June Tinsley, Head of Advocacy in Barnardos, said “There are thousands of children living undocumented in Ireland, and this is the only home they have ever known. All children need stability in their lives and this group is no exception. Their childhood is being compromised because of their parents’ legal situation. We are long overdue a system to regularise these families so they can move on with their lives.”

Rebecca and her daughter have lived in Ireland since 2002. Rebecca supports them both through her work as a cleaner. “My daughter grew up here. She excelled in school – she’s very smart, and such a hard worker – but last year she began to realise that no matter how hard she worked, going to college or getting a good job as an undocumented adult would be impossible.  She feels hopeless, and this has led her to experience great mental distress and anguish. As her mother I am heartbroken.”

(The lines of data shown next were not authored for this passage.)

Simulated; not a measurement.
{"formula": "SrBi2O4", "space_group": "C2/m", "property": "orbital make-up of the electronic states", "method": {"name": "r²SCAN+rVV10, with Löwdin's projections of the states", "program": "our DFT code", "known_error": "In our tests on 61 crystals, our DFT code and VASP agreed within 0.05 eV on a centre and 1 point on a share nine times in ten, but another choice of orbitals often changes a share by 10 to 60% of itself, and typically moves a centre by 0.1 eV, or by 0.3 for an early metal's d and 0.7 for a metal's p."}, "notes": ["Our DFT code projects the states on free atoms' orbitals, made orthogonal by Löwdin's method, and our own script averages over energy, so counts and shares are approximate.", "A shell's centre is the mean energy of the middle 80% of its filled states, over all its element's atoms, and its marks are the means around their 10% and 90% points. Its count includes its share of the bonds, so a formally empty shell has one too.", "What a shell has below the lowest energy that is counted, as in the 2s bands of N, O and F, is left out, so its count can be short.", "Energies are from the valence-band top, and states are counted down to −12 eV, or −17 for Bi 6s. A shell may have gaps between its marks, so its centre is a mean and needn't be a level. Weight in a distant band can pull a mark far out, and the centre too.", "The shares of the highest filled and the lowest empty state are means over any states that are degenerate with them. Those within 0.3 eV can differ, since a flatter band nearby can outweigh that state.", "The rest of the states lies in shells that aren't named, such as most elements' outer s, or in no orbital, as between the atoms. Most metals' empty p shells aren't projected on, so their neighbours' counts and shares take in part of that weight.", "The empty d shell of Sr is projected on for the shares, and not for the counts.", "The d shell of Sr is wide enough to take in part of the neighbours' states, so its weight in the filled states can be too high.", "These states are calculated without spin–orbit coupling, which would split Bi 6p.", "The remaining notes are on the crystal's structure and ground state.", "Without spin–orbit coupling, a wide gap in r²SCAN+rVV10 of an oxide of Bi is typically within about 10% of the measured edge of absorption.", "With spin–orbit coupling a gap in r²SCAN+rVV10 is usually too narrow, so it needn't be nearer the real one than the gap without."], "structure": {"cell": {"a": 19.22, "b": 4.328, "c": 5.991, "beta": 93.55}, "sites": [["Sr", "4i", 0.2349, 0, 0.2605], ["Bi", "4i", 0.101, 0, 0.812], ["Bi", "4i", 0.4248, 0, 0.7258], ["O", "4i", 0.0914, 0, 0.1713], ["O", "4i", 0.2056, 0, 0.8501], ["O", "4i", 0.3268, 0, 0.5764], ["O", "4i", 0.4057, 0, 0.074]], "relaxed_in": "r²SCAN+rVV10", "starting_structure": "a calculated one from the Materials Project"}, "values": {"filled_shells": {"Bi 6s": {"electrons_per_atom": 1.6, "centre_eV": -8.15, "lower_mark_eV": -9.6, "upper_mark_eV": -1.4}, "Bi 6p": {"electrons_per_atom": 1.6, "centre_eV": -2.93, "lower_mark_eV": -5.0, "upper_mark_eV": -0.9}, "O 2p": {"electrons_per_atom": 5.1, "centre_eV": -1.81, "lower_mark_eV": -4.6, "upper_mark_eV": -0.5}}, "shares_within_0.3_eV_of_the_valence_band_top_percent": {"O 2p": 81, "Bi 6s": 8, "Bi 6p": 7, "Sr 4d": 1, "the rest": 2}, "shares_within_0.3_eV_of_the_conduction_band_bottom_percent": {"Bi 6p": 58, "O 2p": 19, "Bi 6s": 6, "Sr 4d": 1, "the rest": 16}, "shares_of_the_highest_filled_state_percent": {"O 2p": 83, "Bi 6s": 8, "Bi 6p": 6, "Sr 4d": 1, "the rest": 2}, "shares_of_the_lowest_empty_state_percent": {"Bi 6p": 63, "O 2p": 13, "Bi 6s": 2, "Sr 4d": 1, "the rest": 20}}, "ground_state": {"method": "r²SCAN+rVV10", "program": "our DFT code", "energy_above_hull_meV_per_atom": 0, "magnetic_order": "none"}, "run_times": {"this_property": ["Our DFT code, r²SCAN+rVV10 single point with density of states, 2 runs (14 atoms, 180 k-points, 1,690-point k-mesh for the density of states): 60 to 79 s each on 16 vCPUs.", "Of these, the runs added for the analysis of the shells used 21 vCPU-minutes.", "Of these, the runs added for the analysis of the band edges used 16 vCPU-minutes."]}}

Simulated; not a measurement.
{"formula": "SiC6N4H8F6", "space_group": "Cmmm", "property": "relaxed structure and formation energy", "method": {"name": "r²SCAN+rVV10", "program": "dft", "known_error": "On molecular and organic crystals with hydrogen in our tests, none with a Hubbard U, it put 14 formation energies 0.1 eV per atom below their measured enthalpies, and made volumes 5% too small, on average. Its competing phases and elements may have used any of our builds. Put on one zero, their energies agreed within 0.13 meV per atom in nine of ten, but about one magnetic run in fifty ended in another state."}, "notes": ["The hull is built from a list of measured and predicted phases of these elements, in the same method. Most of those were relaxed by a learned potential and then loosely by DFT, which in a few left the potential's cell as it was.", "The formation energy leaves out zero-point energy, which matters with so much hydrogen, and in our tests those of compounds rich in N–H bonds lay 0.06 to 0.19 eV per atom below their measured enthalpies.", "The cohesive energy is relative to free atoms, and not to free molecules.", "An organic compound can lie far above the hull and still keep, since its bonds change only over high barriers.", "A label such as C1 counts that element's sites, in the structure's order.", "Our list of phases has no other structure of this formula, so none was compared.", "In a crystal of molecules, the gap in r²SCAN+rVV10 was typically 35 to 45% narrower than by G₀W₀ in our tests."], "values": {"formation_energy_eV_per_atom": -1.008, "energy_above_hull_meV_per_atom": 196, "cohesive_energy_eV_per_atom": 4.78, "band_gap_eV": 3.67, "gap_is_direct": false, "least_direct_gap_eV": 3.69, "density_g_per_cm3": 2.05, "volume_Å3_per_atom": 9.02, "magnetic_order": "none", "dimensions_of_bonding": 0, "is_polar": false, "nearest_neighbours_Å": {"N–H": 1.03, "C–H": 1.08, "C–C": 1.4, "Si–F": 1.67, "H–F": 1.7}, "neighbours": {"Si": "6 F (2 at 1.67, 2 at 1.68 and 2 at 1.74 Å) [SiF₆ octahedron]", "C1": "3 C (2 at 1.40 and 1 at 1.45 Å)", "C2": "1 H at 1.08 Å, 1 N at 1.33 Å and 1 C at 1.40 Å (N–C–C 108°)", "N": "1 H at 1.03 Å, 1 C at 1.33 Å and 1 N at 1.34 Å (C–N–N 109°)", "H1": "1 N at 1.03 Å, facing 1 F at 1.70 Å (N–H···F 164°)", "H2": "1 C at 1.08 Å", "F1 and F2": "1 Si at 1.67 to 1.68 Å", "F3": "2 H at 1.70 Å (bonded to other atoms) and 1 Si at 1.74 Å"}, "lowest_mixture_of_other_formulas": [{"formula": "(NH4)2SiF6", "space_group": "P6_3mc", "share_of_atoms": 0.68, "formation_energy_eV_per_atom": -1.766, "structure_is_from": "the Materials Project"}, {"formula": "C", "share_of_atoms": 0.24}, {"formula": "N2", "space_group": "P4_2/mnm", "share_of_atoms": 0.08, "formation_energy_eV_per_atom": -0.047, "structure_is_from": "the Materials Project"}], "energy_above_that_mixture_meV_per_atom": 196}, "measured": ["Measured at an unlisted temperature: a = 6.540 Å, b = 10.739 Å and c = 6.740 Å (Boldog et al., Crystal Growth & Design, 2009; COD 4509506). The relaxed volume is 4.7% smaller. In the measured cell, the relaxed fractional coordinates put every atom but H within 0.10 Å of its measured place, and every H within 0.28 Å. A measured place of H is often rough, above all where it was found with X-rays, which hardly see H and put it too near the atom that it is bonded to.", "Measured: volume 9.47 Å³/atom (293 K, diffraction)."], "structure": {"cell": {"a": 6.262, "b": 10.718, "c": 6.721}, "sites": [["Si", "2a", 0, 0, 0], ["C", "4j", 0, 0.4326, 0.5], ["C", "8n", 0, 0.3538, 0.3343], ["N", "8n", 0, 0.2366, 0.4003], ["H", "8n", 0, 0.1537, 0.3231], ["H", "8n", 0, 0.3746, 0.1775], ["F", "4g", 0.2673, 0, 0], ["F", "4i", 0, 0.1571, 0], ["F", "4k", 0, 0, 0.2586]], "relaxed_in": "r²SCAN+rVV10", "before_relaxation": {"source": "a measured one from the Crystallography Open Database", "space_group": "Cmmm", "cell": {"a": 6.54, "b": 10.739, "c": 6.74}, "sites": [["Si", "2a", 0, 0, 0], ["C", "4j", 0, 0.4323, 0.5], ["C", "8n", 0, 0.3541, 0.3366], ["N", "8n", 0, 0.2371, 0.4017], ["H", "8n", 0, 0.174, 0.349], ["H", "8n", 0, 0.376, 0.206], ["F", "4g", 0.2526, 0, 0], ["F", "4i", 0, 0.1545, 0], ["F", "4k", 0, 0, 0.2556]]}}, "notes_on_the_results": {"notes": ["DFT reaches this structure both by itself and after a learned potential has taken the relaxation's first steps. No distortion of lower symmetry was looked for, except any that an order of spins or orbitals brings, so the crystal may be unstable against one.", "The strongest bonds, judged by their lengths, form separate C₆H₈N₄ and SiF₆ groups, and the shortest contact between those is H–F at 1.70 Å. Between atoms other than H it is N–F at 2.71 Å.", "The formation energy is relative to diamond Si, graphite, N₂ molecules, H₂ molecules and F₂ molecules.", "The relaxed crystal is itself among the listed phases, and the Materials Project or the COD lists a sample in its space group.", "No moments survive from a start with parallel spins.", "The band gap is indirect, from Γ to the zone-boundary point k = (0, 0, 0.5). The least direct gap lies at the zone-boundary point k = (0, 0, 0.5). Here k is in the reciprocal axes of the conventional cell."]}, "run_times": {"relaxation_and_ground_state": ["r²SCAN+rVV10 single point (25 atoms, 48 k-points, spin-polarised): 11 s on 4 vCPUs (AMD EPYC).", "r²SCAN+rVV10 single point (25 atoms, 48 k-points, spin-polarised): 7 s on 16 vCPUs (AMD EPYC).", "r²SCAN+rVV10 relaxation, 4 runs (25 atoms): from 7 s (180 k-points, 2 steps) to 13 s (48 k-points, 11 steps) on 16 vCPUs (AMD EPYC), summing to 39 s.", "r²SCAN+rVV10 single point with band energies, 2 runs (25 atoms, 48 k-points): 6 s (bands at 16 k-points) and 9 s (bands at 70 k-points) on 16 vCPUs (AMD EPYC).", "Together these used 17 vCPU-minutes."]}}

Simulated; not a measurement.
{"formula": "Ca3Cu3Al8", "space_group": "C2/m", "property": "optical response and colour of a metal", "method": {"name": "r²SCAN", "program": "dft", "known_error": "In our tests on 21 metals, its reflectance near 633 nm missed the measured one by 4 percentage points in the median, but by 19 to 28 in copper, TiN and AuAl₂, and in an earlier test by 38 in VN."}, "notes": ["The spectrum is that of independent particles, without local fields or spin–orbit coupling. The free electrons' damping isn't calculated, but taken as 0.1 eV. The transitions between bands are smeared by 0.1 eV, and their lifetimes, which would smooth peaks and dips, are left out.", "A reflectance is a flat surface's at normal incidence, and the colour is that of its mirror reflection in daylight. They and ε are means over polarisations. The film is free-standing and has that mean ε, and the sunlight is AM1.5G. The sphere is far smaller than the wavelength, and a value for a range is a mean over photon energy.", "r²SCAN puts the filled d bands of Cu too high, so any transitions from them begin too low, in a true metal by some tenths of an eV.", "The lowest plasmon is taken as the first energy at which ε₁ rises through zero with an ε₂ under 2, or under 5 if that zero is sharp. The strongest peak of energy loss can lie far higher. Over 8 eV ε₁ often grazes zero, so the plasmon can be many eV wide, and another zero could have counted. Its energy hasn't been tested against measurement."], "values": {"unscreened_plasma_energy_of_free_electrons_eV": 4.2, "least_unscreened_plasma_energy_over_polarisations_eV": 3.5, "polarisation_of_plasmon_and_onset": "in the direction in which the crystal conducts best", "lowest_plasmon_eV": 13.78, "interband_onset_eV": null, "reflectance_percent": {"450 nm": 62, "550 nm": 61, "633 nm": 63, "650 nm": 62}, "permittivity_at_633_nm": {"ε1": -6.4, "ε2": 26}, "interband_ε2": {"0.5 eV": 55, "0.75 eV": 48, "1 eV": 42, "1.25 eV": 34, "1.5 eV": 34, "2 eV": 25, "3 eV": 14, "5 eV": 5.0}, "plasmonic_quality_−ε1/ε2_at_633_nm": 0.25, "colour_CIELAB": {"L*": 83, "a*": 1, "b*": 0, "C*": 2}, "sunlight_absorbed_by_an_opaque_piece_percent": 35, "daylight_through_a_10_nm_film_percent": 19, "width_of_hyperbolic_range_eV": 0.0, "absorption_of_a_small_sphere_in_water_um2_per_um3": {"400 to 700 nm": 13, "700 to 1350 nm": 4.2}, "mean_interband_ε2_from_800_to_2500_nm": 42}, "structure": {"cell": {"a": 15.722, "b": 4.341, "c": 9.32, "beta": 126.1}, "sites": [["Ca", "2a", 0, 0, 0], ["Ca", "4i", 0.2874, 0, 0.2862], ["Cu", "2c", 0, 0, 0.5], ["Cu", "4i", 0.348, 0, 0.9955], ["Al", "4i", 0.1351, 0, 0.426], ["Al", "4i", 0.1466, 0, 0.8669], ["Al", "4i", 0.3451, 0, 0.7179], ["Al", "4i", 0.4955, 0, 0.3228]], "relaxed_in": "r²SCAN", "starting_structure": "a calculated one from the Alexandria database"}, "ground_state": {"method": "r²SCAN", "program": "dft", "energy_above_hull_meV_per_atom": 87, "magnetic_order": "none"}, "notes_on_the_results": {"notes": ["The free electrons' plasma energy is 4.20 eV (5.1 along b, 3.8 at 26° from c and 3.5 at 10° from a). The plasmon is given for light polarised in the direction in which the crystal conducts best. With the transitions between bands, the lowest plasmon lies at 13.78 eV, where that polarisation's ε₁ rises through zero and ε₂, with the free electrons' part, is 0.31.", "For light polarised in the direction in which the crystal conducts best, the ε₂ of the transitions between bands is already over 1 at 0.3 eV, the lowest energy that is looked at, so no onset is given. A clear window, in which it stays under 1 just above the plasmon, is looked for only where the plasmon lies under 5 eV.", "At 633 nm, depending on the polarisation, the reflectance runs from 61 to 65%, a contrast of 5 points by the unrounded values.", "The absorption of a small sphere of it in water has no strong, clear peak between 0.5 and 5 eV, but rises to 100 μm² per μm³ by 5 eV. The sphere's plasmon needs ε₁ near −3.5 and a small ε₂.", "From 0.48 eV to 1.43 eV, ε₁ is negative for one polarisation and positive for another. But to count as hyperbolic it has to be larger in size than ε₂ in both, and no such range is 0.05 eV wide. Within that stretch it comes nearest at 0.80 eV, where ε is −37 + 48i along b and 17 + 53i nearly perpendicular to the bc plane."]}, "run_times": {"this_property": ["r²SCAN single point with independent-particle optics (14 atoms, 240 k-points, 120-point k-mesh for the optics, 147 bands, k·p interpolation between the k-points): 66 s on 16 vCPUs (AMD EPYC)."]}}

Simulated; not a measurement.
{"formula": "C8H6N2O5W", "space_group": "P-1", "property": "electric field gradients and quadrupole couplings", "method": {"name": "r²SCAN+rVV10", "program": "dft", "known_error": "In our tests on 74 crystals, 83 quadrupole couplings of various elements lay typically 10% from the measured ones, and within 25% four times in five, though small ones can be far off."}, "notes": ["The gradients are for atoms at rest. Vzz is the tensor's principal value of largest size. A coupling is the size of eQVzz/h, for the isotope's tabulated quadrupole moment Q (Stone, IAEA, INDC(NDS)-0833, 2021). A site's number counts its element's sites in the structure's order.", "Spin–orbit coupling is left out, which can move the gradients at and beside W. In our tests it moved some heavy elements' by next to nothing, and Bi's in Bi₂Se₃ by over half.", "We haven't compared a gradient at W with measurement, so the known error doesn't cover it.", "Our tests had no ²H, and no ¹⁴N in a molecule. Where water or a CH₃, NH₃ or NH₄ group turns, a measured coupling is an average, and can be far smaller.", "The remaining notes are on the crystal's structure and ground state.", "In a crystal of molecules, the gap in r²SCAN+rVV10 was typically 35 to 45% narrower than by G₀W₀ in our tests."], "caution": "Some of these results are doubtful; see the notes after them.", "values": {"sites": {"W": {"Vzz_1e21_V_per_m2": -2.72, "asymmetry": 0.76}, "C1": {"Vzz_1e21_V_per_m2": 5.1, "asymmetry": 1.0}, "C2": {"Vzz_1e21_V_per_m2": -6.69, "asymmetry": 0.09}, "C3": {"Vzz_1e21_V_per_m2": -6.8, "asymmetry": 0.09}, "C4": {"Vzz_1e21_V_per_m2": 2.89, "asymmetry": 0.36}, "C5": {"Vzz_1e21_V_per_m2": -6.38, "asymmetry": 0.03}, "C6": {"Vzz_1e21_V_per_m2": 2.82, "asymmetry": 0.39}, "C7": {"Vzz_1e21_V_per_m2": -6.81, "asymmetry": 0.08}, "C8": {"Vzz_1e21_V_per_m2": -6.71, "asymmetry": 0.05}, "O1": {"Vzz_1e21_V_per_m2": -1.21, "asymmetry": 0.78, "isotope": "17O", "quadrupole_coupling_size_MHz": 0.749, "highest_NQR_line_MHz": 0.206}, "O2": {"Vzz_1e21_V_per_m2": -1.54, "asymmetry": 0.74, "isotope": "17O", "quadrupole_coupling_size_MHz": 0.954, "highest_NQR_line_MHz": 0.264}, "O3": {"Vzz_1e21_V_per_m2": 0.45, "asymmetry": 0.88, "isotope": "17O", "quadrupole_coupling_size_MHz": 0.28, "highest_NQR_line_MHz": 0.076}, "O4": {"Vzz_1e21_V_per_m2": -1.36, "asymmetry": 0.77, "isotope": "17O", "quadrupole_coupling_size_MHz": 0.844, "highest_NQR_line_MHz": 0.232}, "O5": {"Vzz_1e21_V_per_m2": 0.61, "asymmetry": 0.84, "isotope": "17O", "quadrupole_coupling_size_MHz": 0.379, "highest_NQR_line_MHz": 0.103}, "N1": {"Vzz_1e21_V_per_m2": -8.26, "asymmetry": 0.28, "Vzz_axis": "at 86° to the line to its nearest atom, an H", "isotope": "14N", "quadrupole_coupling_size_MHz": 4.08, "highest_NQR_line_MHz": 3.34}, "N2": {"Vzz_1e21_V_per_m2": -8.04, "asymmetry": 0.33, "Vzz_axis": "at 85° to the line to its nearest atom, an H", "isotope": "14N", "quadrupole_coupling_size_MHz": 3.97, "highest_NQR_line_MHz": 3.31}, "H1": {"Vzz_1e21_V_per_m2": 2.72, "asymmetry": 0.04, "isotope": "2H", "quadrupole_coupling_size_MHz": 0.188, "highest_NQR_line_MHz": 0.143}, "H2": {"Vzz_1e21_V_per_m2": 2.72, "asymmetry": 0.04, "isotope": "2H", "quadrupole_coupling_size_MHz": 0.188, "highest_NQR_line_MHz": 0.143}, "H3": {"Vzz_1e21_V_per_m2": 3.71, "asymmetry": 0.16, "isotope": "2H", "quadrupole_coupling_size_MHz": 0.256, "highest_NQR_line_MHz": 0.203}, "H4": {"Vzz_1e21_V_per_m2": 3.67, "asymmetry": 0.17, "isotope": "2H", "quadrupole_coupling_size_MHz": 0.254, "highest_NQR_line_MHz": 0.201}, "H5": {"Vzz_1e21_V_per_m2": 2.72, "asymmetry": 0.04, "isotope": "2H", "quadrupole_coupling_size_MHz": 0.188, "highest_NQR_line_MHz": 0.143}, "H6": {"Vzz_1e21_V_per_m2": 2.67, "asymmetry": 0.04, "isotope": "2H", "quadrupole_coupling_size_MHz": 0.184, "highest_NQR_line_MHz": 0.14}}}, "structure": {"cell": {"a": 6.53, "b": 8.466, "c": 9.895, "alpha": 96.81, "beta": 105.18, "gamma": 99.29}, "sites": [["W", "2i", 0.133, 0.1785, 0.2912], ["C", "2i", 0.0286, 0.0835, 0.7631], ["C", "2i", 0.0569, 0.7825, 0.8952], ["C", "2i", 0.0905, 0.7476, 0.6185], ["C", "2i", 0.0801, 0.3674, 0.7827], ["C", "2i", 0.2984, 0.4075, 0.3299], ["C", "2i", 0.2883, 0.3221, 0.8696], ["C", "2i", 0.305, 0.1348, 0.4823], ["C", "2i", 0.3566, 0.1207, 0.1966], ["O", "2i", 0.1687, 0.7545, 0.997], ["O", "2i", 0.2137, 0.6959, 0.5708], ["O", "2i", 0.3972, 0.5381, 0.3456], ["O", "2i", 0.4013, 0.1098, 0.5902], ["O", "2i", 0.4868, 0.0967, 0.1417], ["N", "2i", 0.0555, 0.7926, 0.2837], ["N", "2i", 0.2226, 0.1457, 0.8551], ["H", "2i", 0.002, 0.4332, 0.8497], ["H", "2i", 0.1083, 0.4391, 0.7022], ["H", "2i", 0.2118, 0.8053, 0.3396], ["H", "2i", 0.3303, 0.0758, 0.8881], ["H", "2i", 0.3363, 0.379, 0.9812], ["H", "2i", 0.4239, 0.3525, 0.8258]], "relaxed_in": "r²SCAN+rVV10", "starting_structure": "a measured one from the Crystallography Open Database"}, "ground_state": {"method": "r²SCAN+rVV10", "program": "dft", "energy_above_hull_meV_per_atom": 375, "magnetic_order": "none"}, "notes_on_the_results": {"notes": ["By Löwdin's projections, N1's p orbital along the axis of Vzz holds 1.61 electrons, and the two across it 1.22 each on average; N2's p orbital along the axis of Vzz holds 1.61 electrons, and the two across it 1.22 each on average. These counts move charge from anions to cations, so they compare only between sites with like neighbours, and to about 0.03 electron. In our tests such counts followed large changes of a gradient, but not always those of about 10%.", "Where the asymmetry is near 1, Vzz's sign and axis say little.", "The remaining notes are on the crystal's structure and ground state.", "Its volume ends 5% smaller than in the measured structure from which it began. The calculation leaves out thermal and zero-point expansion."]}, "run_times": {"this_property": ["r²SCAN+rVV10 single point with electric field gradients (44 atoms, 84 k-points): 25 s on 16 vCPUs (AMD EPYC).", "r²SCAN+rVV10 single point (44 atoms, 84 k-points): 31 s on 16 vCPUs (AMD EPYC).", "Together these used 15 vCPU-minutes."]}}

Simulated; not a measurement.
{"formula": "ErBiO4", "space_group": "C2/c", "property": "refractive index and optical absorption", "method": {"name": "r²SCAN by independent particles, moved to HSE06's gap, without excitons, local fields, phonons or spin–orbit coupling", "program": "our DFT code", "known_error": "We have no test with 4f electrons held in the core, and in our tests on 54 other crystals with direct gaps over 1.2 eV, it missed the refractive index measured below the gap by 3% on average."}, "notes": ["If p, d or f levels of Bi form a band edge, spin–orbit coupling mixes them, which can brighten a weak or forbidden transition, though not one that parity forbids, and can shrink the spread between polarisations. The 4f electrons of Er are held in the core, so every transition from or to them is missing, and the real crystal can absorb light below these onsets.", "The onsets share the error of HSE06's gap. In our tests on six semiconductors with 4f electrons in the core, HSE06's gap was narrower than the measured one, mostly an edge of absorption, by 0.35 eV on average and by up to 0.6.", "The remaining notes are on the crystal's structure and ground state.", "Er is calculated as trivalent, with its 4f electrons held in the core, so their moment and levels are left out. Its PAW file is pslibrary's, regenerated with an added f projector that was set by agreement with VASP.", "The gap in r²SCAN is typically 20 to 30% too narrow, by our tests.", "The ground state's values with spin–orbit coupling are our DFT code's without it, plus the changes that VASP finds in r²SCAN, since our DFT code can't add it with our PAW files that hold 4f electrons in the core."], "caution": "The crystal's structure or ground state is in some doubt; see the notes after the results.", "structure": {"cell": {"a": 7.185, "b": 11.024, "c": 5.214, "beta": 131.55}, "sites": [["Er", "4e", 0, 0.1343, 0.25], ["Bi", "4e", 0, 0.6055, 0.25], ["O", "8f", 0.179, 0.2812, 0.6699], ["O", "8f", 0.2497, 0.0277, 0.7641]], "relaxed_in": "r²SCAN", "starting_structure": "a calculated one from the Open Quantum Materials Database"}, "values": {"refractive_index_at_long_wavelengths": 2.25, "electronic_permittivity": 5.06, "refractive_index_at_589_nm": 2.43, "refractive_index_at_589_nm_by_polarisation": {"along b": 2.37, "nearly perpendicular to the bc plane": 2.41, "at 6° from c": 2.5}, "birefringence_at_long_wavelengths": 0.124, "birefringence_at_589_nm": 0.136, "abbe_number": null, "onset_of_direct_absorption_at_1_per_μm_eV": 2.31, "onset_above_band_gap_eV": 0.15, "onset_of_direct_absorption_at_10_per_μm_eV": 3.05, "direct_absorption_at_589_nm_per_μm": 0, "efficiency_of_an_ideal_solar_cell_0.5_μm_thick_by_direct_absorption_percent": 14.7}, "ground_state": {"method": "r²SCAN", "program": "our DFT code", "energy_above_hull_meV_per_atom": 0, "magnetic_order_without_4f_moments": "none"}, "notes_on_the_results": {"notes": ["Every transition is moved up by 0.99 eV, which makes the least direct gap 2.25 eV, as in HSE06. The band gap in HSE06 is 2.16 eV, and without phonons nothing is absorbed between the two.", "The transition across r²SCAN's least direct gap, at Γ, is weak: its Kane energy 2|p|²/m is 0.70 eV, as a mean over polarisations. The first transition at that point whose mean Kane energy is 1 eV or more lies 0.23 eV higher.", "Some polarisation reaches 1 per μm at 2.25 eV, and at 2.64 eV all of them do, a spread of 0.39 eV. The first polarisation lies nearly perpendicular to the ab plane and the last at 9° from a, 87° apart.", "Up to 9 eV, the mean ε₂, smoothed by 0.1 eV, has a peak of 4.7 at 4.3 eV.", "The mean index rises by 0.2058 from 656 to 486 nm, for an Abbe number of 6.9, which doesn't count, since the crystal absorbs at or near those wavelengths.", "Sunlight (AM1.5G) offers 11.4 mA/cm² above the band gap of 2.16 eV, of which a film 500 nm thick on a mirror, with no reflection at its front, absorbs 8.6 by direct transitions. With only the radiative loss of a perfect absorber with that gap, a film's efficiency would be 14.7%.", "The remaining notes are on the crystal's structure and ground state.", "Learned potentials relaxed some other structures of this formula and put them higher, and DFT didn't calculate them, so one may still be lower."]}, "run_times": {"this_property": ["Our DFT code, HSE06 single point with band energies (12 atoms, 112 k-points, bands at 6 k-points): 2.6 min on 16 vCPUs (Intel Xeon).", "Our DFT code, r²SCAN single point with independent-particle optics (12 atoms, 120 k-points, 60-point k-mesh for the optics, 95 bands, k·p interpolation between the k-points): 99 s on 4 vCPUs (Intel Xeon).", "Our DFT code, r²SCAN single point with independent-particle optics (12 atoms, 120 k-points, 1 k-point for the optics, 26 empty bands): 25 s on 4 vCPUs (Intel Xeon).", "Together these used 49 vCPU-minutes."]}}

A Christmas card from undocumented migrants was delivered to every member of the Oireachtas this week. The card was drawn by an undocumented child living in Ireland and asks politicians to make 2015 a year of change and hope for undocumented migrants on both sides of the Atlantic.


***Photocall Thurs 18 December at 10.30am outside Leinster House on Kildare Street, Dublin 2.

Rebecca, Mostofa and other undocumented members of the group are available for interview. Please call Aoife on 086 3687901.


Aoife Murphy, MRCI Communications Officer 086 3687901


International Migrants Day (December 18th): 1 in every 33 people in the world is a migrant. UN International Migrants Day celebrates the contribution migrants make globally, along with the UN General Assembly’s adoption of the International Convention on the Protection of the Rights of Migrant Workers and Members of their Families. 2015 will mark the 25th anniversary of the Convention. Ireland has yet to ratify this convention, which upholds protections for all migrants, including undocumented migrants.

‘Ireland is Home’ MRCI research findings:

New MRCI estimates set the number of undocumented children in Ireland at between 2,423 and 5,106 and the number of undocumented adults at between 20,000 and 26,000.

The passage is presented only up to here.